In part, this methodological argument puts me squarely within the mainstream of much of American political development (APD). In the process, however, I will both expand and challenge APD scholarship in a number of ways. When I argue that all aspects of American politics need to be understood institutionally, I encroach on controversial ground and stretch the terms “institutions,” “politics,” and “democracy” in ways that are often resisted by this discipline and the broader scholarship on American politics and political history. I proceed in this section by first discussing the influence of institutions in national labor policy development. I then turn to how we might think of two spheres of American politics that are often discussed in only limited institutional terms and sometimes seen as the antithesis of these terms: the politics of law and courts, and the politics of race and racism.

########################################

**Task**:
According to the passage on American political development, which two spheres of American politics are often discussed in only limited institutional terms?

**Extracted material**:
########################################

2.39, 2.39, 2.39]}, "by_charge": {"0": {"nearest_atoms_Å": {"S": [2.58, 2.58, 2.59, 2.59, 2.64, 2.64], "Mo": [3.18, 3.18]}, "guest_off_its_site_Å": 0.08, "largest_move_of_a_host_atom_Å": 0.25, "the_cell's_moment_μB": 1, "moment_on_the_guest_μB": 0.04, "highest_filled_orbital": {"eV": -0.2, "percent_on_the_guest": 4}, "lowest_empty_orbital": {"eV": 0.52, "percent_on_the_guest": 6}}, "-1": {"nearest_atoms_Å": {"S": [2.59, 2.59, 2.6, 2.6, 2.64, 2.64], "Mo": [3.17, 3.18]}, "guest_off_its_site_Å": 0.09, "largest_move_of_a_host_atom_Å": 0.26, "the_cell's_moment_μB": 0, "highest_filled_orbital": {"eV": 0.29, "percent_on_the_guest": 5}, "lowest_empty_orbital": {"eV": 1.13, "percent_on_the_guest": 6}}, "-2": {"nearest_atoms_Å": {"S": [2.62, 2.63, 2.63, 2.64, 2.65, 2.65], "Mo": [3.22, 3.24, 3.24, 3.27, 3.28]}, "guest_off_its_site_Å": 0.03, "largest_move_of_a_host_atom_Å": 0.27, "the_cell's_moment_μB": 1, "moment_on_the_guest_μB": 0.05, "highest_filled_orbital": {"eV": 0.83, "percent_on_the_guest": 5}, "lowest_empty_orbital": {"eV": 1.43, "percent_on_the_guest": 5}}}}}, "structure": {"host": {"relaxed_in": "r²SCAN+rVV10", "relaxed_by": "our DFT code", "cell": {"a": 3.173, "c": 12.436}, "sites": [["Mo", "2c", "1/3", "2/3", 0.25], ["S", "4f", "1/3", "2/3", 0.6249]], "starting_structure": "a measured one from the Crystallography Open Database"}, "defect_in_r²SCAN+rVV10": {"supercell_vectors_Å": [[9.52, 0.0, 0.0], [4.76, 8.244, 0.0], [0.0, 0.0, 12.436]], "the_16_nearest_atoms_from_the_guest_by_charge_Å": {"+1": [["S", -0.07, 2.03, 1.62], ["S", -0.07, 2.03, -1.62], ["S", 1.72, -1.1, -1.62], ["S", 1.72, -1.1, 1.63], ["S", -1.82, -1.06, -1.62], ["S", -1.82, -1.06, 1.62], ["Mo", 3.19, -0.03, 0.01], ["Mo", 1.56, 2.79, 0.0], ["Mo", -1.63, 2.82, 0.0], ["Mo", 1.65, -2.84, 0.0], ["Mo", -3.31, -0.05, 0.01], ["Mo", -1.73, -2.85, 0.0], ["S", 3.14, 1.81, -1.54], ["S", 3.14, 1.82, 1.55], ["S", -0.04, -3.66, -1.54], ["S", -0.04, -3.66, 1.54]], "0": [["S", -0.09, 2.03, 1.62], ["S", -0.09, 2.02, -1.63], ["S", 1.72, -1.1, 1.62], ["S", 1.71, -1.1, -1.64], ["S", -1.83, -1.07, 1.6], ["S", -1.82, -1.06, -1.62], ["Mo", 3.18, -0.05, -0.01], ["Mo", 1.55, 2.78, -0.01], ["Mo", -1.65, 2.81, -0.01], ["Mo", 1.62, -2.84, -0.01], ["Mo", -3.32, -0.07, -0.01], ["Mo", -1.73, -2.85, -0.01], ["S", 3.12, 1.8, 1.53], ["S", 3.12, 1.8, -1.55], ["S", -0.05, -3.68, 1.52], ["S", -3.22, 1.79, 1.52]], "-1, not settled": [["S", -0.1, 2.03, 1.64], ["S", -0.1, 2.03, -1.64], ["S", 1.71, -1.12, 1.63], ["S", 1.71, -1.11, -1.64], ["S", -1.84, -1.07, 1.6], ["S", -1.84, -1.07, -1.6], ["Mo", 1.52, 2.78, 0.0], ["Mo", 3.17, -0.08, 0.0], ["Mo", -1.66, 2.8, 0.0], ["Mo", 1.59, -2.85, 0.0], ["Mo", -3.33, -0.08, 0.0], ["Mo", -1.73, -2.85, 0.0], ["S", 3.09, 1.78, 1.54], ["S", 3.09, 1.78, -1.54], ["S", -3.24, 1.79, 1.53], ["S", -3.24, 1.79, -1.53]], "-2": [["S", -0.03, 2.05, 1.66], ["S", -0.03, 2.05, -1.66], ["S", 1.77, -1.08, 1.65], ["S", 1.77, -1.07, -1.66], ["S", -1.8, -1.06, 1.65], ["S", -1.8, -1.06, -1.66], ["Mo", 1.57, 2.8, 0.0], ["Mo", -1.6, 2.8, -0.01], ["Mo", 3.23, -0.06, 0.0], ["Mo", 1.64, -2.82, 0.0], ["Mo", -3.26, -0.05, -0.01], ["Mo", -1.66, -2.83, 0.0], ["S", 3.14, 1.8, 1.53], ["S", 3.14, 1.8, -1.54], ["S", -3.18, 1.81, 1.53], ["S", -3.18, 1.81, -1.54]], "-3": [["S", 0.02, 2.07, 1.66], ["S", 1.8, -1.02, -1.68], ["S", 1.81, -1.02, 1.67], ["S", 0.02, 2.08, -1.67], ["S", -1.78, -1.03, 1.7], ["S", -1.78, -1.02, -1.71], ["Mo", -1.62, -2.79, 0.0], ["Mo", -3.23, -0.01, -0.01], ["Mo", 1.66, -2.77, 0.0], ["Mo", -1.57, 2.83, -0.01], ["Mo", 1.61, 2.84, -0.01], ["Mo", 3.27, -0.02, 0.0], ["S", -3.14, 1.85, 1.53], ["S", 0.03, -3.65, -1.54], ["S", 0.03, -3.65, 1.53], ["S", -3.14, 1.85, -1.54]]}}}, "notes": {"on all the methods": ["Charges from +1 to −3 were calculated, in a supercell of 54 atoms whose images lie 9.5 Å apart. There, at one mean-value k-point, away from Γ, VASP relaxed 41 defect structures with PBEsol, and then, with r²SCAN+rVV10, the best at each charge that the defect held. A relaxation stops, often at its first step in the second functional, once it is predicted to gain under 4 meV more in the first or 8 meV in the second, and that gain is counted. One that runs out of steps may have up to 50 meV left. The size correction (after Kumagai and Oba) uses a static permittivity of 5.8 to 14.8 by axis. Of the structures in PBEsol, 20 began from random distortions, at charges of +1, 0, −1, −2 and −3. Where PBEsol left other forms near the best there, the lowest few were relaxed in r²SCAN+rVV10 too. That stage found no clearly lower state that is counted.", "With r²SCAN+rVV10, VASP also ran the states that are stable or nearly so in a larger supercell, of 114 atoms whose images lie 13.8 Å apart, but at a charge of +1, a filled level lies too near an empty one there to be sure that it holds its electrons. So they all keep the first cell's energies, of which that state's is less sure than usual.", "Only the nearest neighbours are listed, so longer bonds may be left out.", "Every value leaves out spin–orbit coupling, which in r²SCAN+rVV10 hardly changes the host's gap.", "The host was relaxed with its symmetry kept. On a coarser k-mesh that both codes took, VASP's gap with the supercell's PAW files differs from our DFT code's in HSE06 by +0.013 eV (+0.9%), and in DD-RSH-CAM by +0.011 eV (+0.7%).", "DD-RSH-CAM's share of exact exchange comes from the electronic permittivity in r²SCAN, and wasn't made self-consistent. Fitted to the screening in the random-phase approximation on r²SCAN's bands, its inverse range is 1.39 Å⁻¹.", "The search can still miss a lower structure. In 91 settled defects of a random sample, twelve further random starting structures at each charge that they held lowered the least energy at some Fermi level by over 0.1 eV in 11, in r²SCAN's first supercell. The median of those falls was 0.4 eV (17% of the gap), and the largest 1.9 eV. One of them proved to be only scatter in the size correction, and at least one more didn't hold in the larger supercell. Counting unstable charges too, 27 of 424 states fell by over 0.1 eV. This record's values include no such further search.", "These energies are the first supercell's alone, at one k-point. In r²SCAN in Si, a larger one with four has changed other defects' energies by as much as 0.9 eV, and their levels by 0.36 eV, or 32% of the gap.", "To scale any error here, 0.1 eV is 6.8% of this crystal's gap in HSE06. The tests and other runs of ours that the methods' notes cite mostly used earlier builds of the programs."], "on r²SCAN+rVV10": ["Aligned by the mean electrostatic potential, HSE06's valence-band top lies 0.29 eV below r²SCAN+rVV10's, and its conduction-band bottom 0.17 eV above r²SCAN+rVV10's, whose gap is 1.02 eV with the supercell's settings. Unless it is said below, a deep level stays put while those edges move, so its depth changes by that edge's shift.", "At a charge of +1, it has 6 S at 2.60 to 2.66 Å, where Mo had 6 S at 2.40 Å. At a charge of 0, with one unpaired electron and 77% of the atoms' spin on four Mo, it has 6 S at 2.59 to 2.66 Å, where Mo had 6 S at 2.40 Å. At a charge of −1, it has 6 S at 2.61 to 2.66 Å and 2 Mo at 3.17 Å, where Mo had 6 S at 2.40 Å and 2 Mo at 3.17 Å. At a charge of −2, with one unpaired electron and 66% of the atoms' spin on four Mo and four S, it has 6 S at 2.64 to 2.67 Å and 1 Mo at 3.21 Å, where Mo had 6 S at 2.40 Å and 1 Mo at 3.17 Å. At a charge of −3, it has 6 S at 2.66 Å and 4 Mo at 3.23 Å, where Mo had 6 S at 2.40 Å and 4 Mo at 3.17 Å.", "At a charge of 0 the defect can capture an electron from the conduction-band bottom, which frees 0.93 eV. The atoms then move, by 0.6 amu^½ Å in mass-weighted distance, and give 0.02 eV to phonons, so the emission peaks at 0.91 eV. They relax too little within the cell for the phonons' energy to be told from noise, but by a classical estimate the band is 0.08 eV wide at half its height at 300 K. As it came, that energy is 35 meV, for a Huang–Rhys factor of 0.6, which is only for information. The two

########################################

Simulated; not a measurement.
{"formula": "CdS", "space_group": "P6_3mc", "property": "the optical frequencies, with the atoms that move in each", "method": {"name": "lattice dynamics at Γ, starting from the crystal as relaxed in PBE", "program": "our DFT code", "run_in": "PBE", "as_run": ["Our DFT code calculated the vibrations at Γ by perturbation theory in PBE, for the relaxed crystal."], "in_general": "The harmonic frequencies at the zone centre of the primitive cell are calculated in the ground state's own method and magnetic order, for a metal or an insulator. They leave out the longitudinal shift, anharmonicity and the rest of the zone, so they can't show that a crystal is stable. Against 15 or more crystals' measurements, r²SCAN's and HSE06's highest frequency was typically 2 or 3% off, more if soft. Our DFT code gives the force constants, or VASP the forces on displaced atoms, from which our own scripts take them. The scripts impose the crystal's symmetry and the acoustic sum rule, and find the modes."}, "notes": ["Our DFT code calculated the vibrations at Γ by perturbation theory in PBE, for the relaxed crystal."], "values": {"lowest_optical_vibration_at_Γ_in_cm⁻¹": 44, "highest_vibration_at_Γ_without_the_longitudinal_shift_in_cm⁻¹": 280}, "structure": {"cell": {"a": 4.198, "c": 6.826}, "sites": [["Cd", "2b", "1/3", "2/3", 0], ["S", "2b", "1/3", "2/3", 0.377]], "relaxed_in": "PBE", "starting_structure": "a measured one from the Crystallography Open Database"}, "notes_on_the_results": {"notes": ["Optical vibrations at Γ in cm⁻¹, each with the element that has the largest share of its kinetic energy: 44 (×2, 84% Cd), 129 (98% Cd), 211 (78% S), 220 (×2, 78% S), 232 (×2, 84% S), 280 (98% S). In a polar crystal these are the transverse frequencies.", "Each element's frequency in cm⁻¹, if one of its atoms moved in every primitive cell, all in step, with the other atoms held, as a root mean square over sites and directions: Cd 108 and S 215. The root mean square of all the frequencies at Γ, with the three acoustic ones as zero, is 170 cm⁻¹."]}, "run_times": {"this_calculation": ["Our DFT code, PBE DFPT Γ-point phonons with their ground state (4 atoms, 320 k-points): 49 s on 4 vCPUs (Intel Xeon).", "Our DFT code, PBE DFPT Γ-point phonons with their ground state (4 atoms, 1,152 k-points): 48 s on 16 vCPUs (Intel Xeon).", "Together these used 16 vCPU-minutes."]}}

########################################

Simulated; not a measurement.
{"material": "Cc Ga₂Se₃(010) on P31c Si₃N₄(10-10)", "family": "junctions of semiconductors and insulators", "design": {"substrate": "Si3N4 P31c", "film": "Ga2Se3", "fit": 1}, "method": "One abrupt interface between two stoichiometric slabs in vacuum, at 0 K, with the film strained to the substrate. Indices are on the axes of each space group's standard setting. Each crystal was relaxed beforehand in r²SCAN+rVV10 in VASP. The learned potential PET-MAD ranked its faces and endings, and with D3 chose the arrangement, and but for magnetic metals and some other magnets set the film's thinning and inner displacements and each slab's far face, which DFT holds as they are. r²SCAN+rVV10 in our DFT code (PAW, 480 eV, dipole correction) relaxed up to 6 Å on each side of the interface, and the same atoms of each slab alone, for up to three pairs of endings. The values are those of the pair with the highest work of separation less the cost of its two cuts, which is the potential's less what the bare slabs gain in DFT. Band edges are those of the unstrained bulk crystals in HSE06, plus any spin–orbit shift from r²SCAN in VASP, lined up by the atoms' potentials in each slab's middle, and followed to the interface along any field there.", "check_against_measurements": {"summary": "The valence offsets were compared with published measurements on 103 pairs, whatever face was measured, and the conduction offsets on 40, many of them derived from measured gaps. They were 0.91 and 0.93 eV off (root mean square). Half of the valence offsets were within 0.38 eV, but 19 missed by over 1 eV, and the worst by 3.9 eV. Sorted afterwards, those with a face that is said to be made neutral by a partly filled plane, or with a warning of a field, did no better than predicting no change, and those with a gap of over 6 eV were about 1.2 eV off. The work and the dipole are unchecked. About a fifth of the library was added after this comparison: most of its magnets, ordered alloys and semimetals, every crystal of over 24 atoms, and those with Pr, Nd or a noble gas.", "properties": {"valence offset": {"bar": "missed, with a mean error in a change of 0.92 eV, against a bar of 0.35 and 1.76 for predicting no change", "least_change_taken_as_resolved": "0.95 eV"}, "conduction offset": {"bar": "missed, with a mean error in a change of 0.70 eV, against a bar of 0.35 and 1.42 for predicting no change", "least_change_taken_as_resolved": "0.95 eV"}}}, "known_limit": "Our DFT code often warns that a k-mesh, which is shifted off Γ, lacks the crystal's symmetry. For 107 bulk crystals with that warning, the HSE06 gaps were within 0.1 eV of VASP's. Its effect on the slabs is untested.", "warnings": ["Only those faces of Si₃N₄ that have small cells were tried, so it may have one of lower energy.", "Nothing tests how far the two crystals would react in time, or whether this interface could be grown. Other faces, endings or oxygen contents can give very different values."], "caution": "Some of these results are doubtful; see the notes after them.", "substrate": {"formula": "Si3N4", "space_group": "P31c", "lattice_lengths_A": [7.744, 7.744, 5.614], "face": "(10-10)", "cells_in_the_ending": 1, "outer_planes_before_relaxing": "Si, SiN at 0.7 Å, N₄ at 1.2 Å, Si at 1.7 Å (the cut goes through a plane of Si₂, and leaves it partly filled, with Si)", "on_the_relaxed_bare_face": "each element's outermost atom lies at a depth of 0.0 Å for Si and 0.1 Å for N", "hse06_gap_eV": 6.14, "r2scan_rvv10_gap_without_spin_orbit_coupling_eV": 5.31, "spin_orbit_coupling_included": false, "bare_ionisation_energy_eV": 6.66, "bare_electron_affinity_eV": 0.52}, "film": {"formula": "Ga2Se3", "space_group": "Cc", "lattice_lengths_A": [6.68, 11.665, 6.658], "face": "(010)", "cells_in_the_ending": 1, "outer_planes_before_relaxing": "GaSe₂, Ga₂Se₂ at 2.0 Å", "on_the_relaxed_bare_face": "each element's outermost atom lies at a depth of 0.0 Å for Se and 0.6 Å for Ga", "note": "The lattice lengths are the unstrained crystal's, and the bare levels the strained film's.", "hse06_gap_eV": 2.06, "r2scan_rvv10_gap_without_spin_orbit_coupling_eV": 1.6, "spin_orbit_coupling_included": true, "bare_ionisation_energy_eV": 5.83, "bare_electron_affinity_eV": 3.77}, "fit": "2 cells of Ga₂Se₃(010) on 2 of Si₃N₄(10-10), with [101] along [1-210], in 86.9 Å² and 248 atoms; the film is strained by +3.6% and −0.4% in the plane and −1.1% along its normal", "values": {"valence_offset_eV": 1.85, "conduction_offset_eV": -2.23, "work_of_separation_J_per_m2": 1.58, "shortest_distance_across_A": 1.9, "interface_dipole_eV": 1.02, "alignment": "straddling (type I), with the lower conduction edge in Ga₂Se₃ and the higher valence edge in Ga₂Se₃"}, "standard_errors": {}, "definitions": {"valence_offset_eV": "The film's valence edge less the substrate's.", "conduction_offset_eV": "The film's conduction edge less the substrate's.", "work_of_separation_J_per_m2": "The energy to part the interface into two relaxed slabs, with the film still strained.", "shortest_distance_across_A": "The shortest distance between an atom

########################################

**Response area**:
The politics of law and courts, and the politics of race and racism.